When the sound got turned down I got see a lot of music videos just as video's, alone in a vacuum with no musical context which in it's own way can be very interesting, especially when you start noticing patterns. For starters, I noticed most videos seemed very similar in what they were projecting - wish fulfillment lifestyles, particularity involving having an exceptional amount of wealth. That and club dancing. One video, for four minutes, was just a single women dancing. So... bored. Occasionally it would throw in a video where the wish fulfillment was for the artist to not only look wealth but look cool also, so usually driving a fast car very fast. Once in a while a singer wanted to look deep and wise, so a lot of close up shots of them looking sad and downwards. The amusing thing is that the videos didn't convey a message of 'I'm cool,' or 'I'm deep and sensitive,' but it was so try-hard it came across as 'I'M TRYING TO BE COOL GUYS, LOOK AT ME' etc... which spun things around so that everyone looks hilariously pathetic.

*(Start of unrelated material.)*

Estimates from a network trained on simulations for materials that may not exist:

At the ML-r²SCAN with HSE06's shift level, SiYOxNy glass (Si:Y = 96:4, O:N = 62:38) (remark: a learned potential made the glass; this method failed a lab check) shows a predicted Tauc gap of 5.12 eV.
According to ML-r²SCAN+rVV10 with HSE06 band edges, Si2N2O(110) grown on HfS2(0001) has a valence band discontinuity ΔEv (positive if higher in Si2N2O) of -0.04 eV.
According to ML-r2SCAN, a stack with a mixed oxide of dysprosium (50%) and radium (50%) between amorphous SiO2 and amorphous HfO2 (remark: a learned potential made the glass; this method failed a lab check; the HfO2 is largely crystalline) has a Vth change of -0.767 V.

By the end of a few hours I was begging for the insanity of a Lady Gaga video, just to mix things up. Hell, the new Katy Perry video a least had some sort of story to it, and so was an infinitely better watch.

The only video that actually I strongly remember for good reasons, (I remember plenty of Will.i.am videos purely for how stupidly he was dressed - is he meant to be taken seriously?) was a song I regrettably never got the name for. However, it was off a black man in a hoody... walking. Just walking. And the video was focused on what he sees, and the reactions of everyone around him - the reactions of the white people around him. A women at a cash machine stares in fear. Men stop idle conversations and glare. Old people look away. As the video comes to a close, the black man in the hoody sees something we can't and goes charging off towards it. Here the video gets a little weak, as it appears that he charges down a street filled only with people so carefully holding glasses of water that the merest jolt sends it dramatically hurtling out of their grasp. After the third slow motion cascade of water it starts to get unintentionally hilarious, and it ends with him pulling a woman out the way of some falling bricks.

It struck me as still relevant today the first half of the video, of the judging looks, where I caught myself thinking, 'then don't go out in a raised hoody then,' which is... so fucking wrong. I mean, I go out in a raised hoody all the time, but I'm not treated like a criminal for doing so, and the only difference between me and the man is colour. With the Zimmerman case still fresh it's definitely something we need to continue considering, about the judgements we make of people.

Also because this is getting serious and as a typical man, I'll deflect serious issues with humour, the new Katy Perry song, Roar... I may of been a bit harsh on it. It's... not completely awful? It's certainly catchy. In that it's wormed it's way between my ears and WON'T LEAVE ME ALONE.

So all of you that weren't watching music channels. Carry on. You weren't missing anything.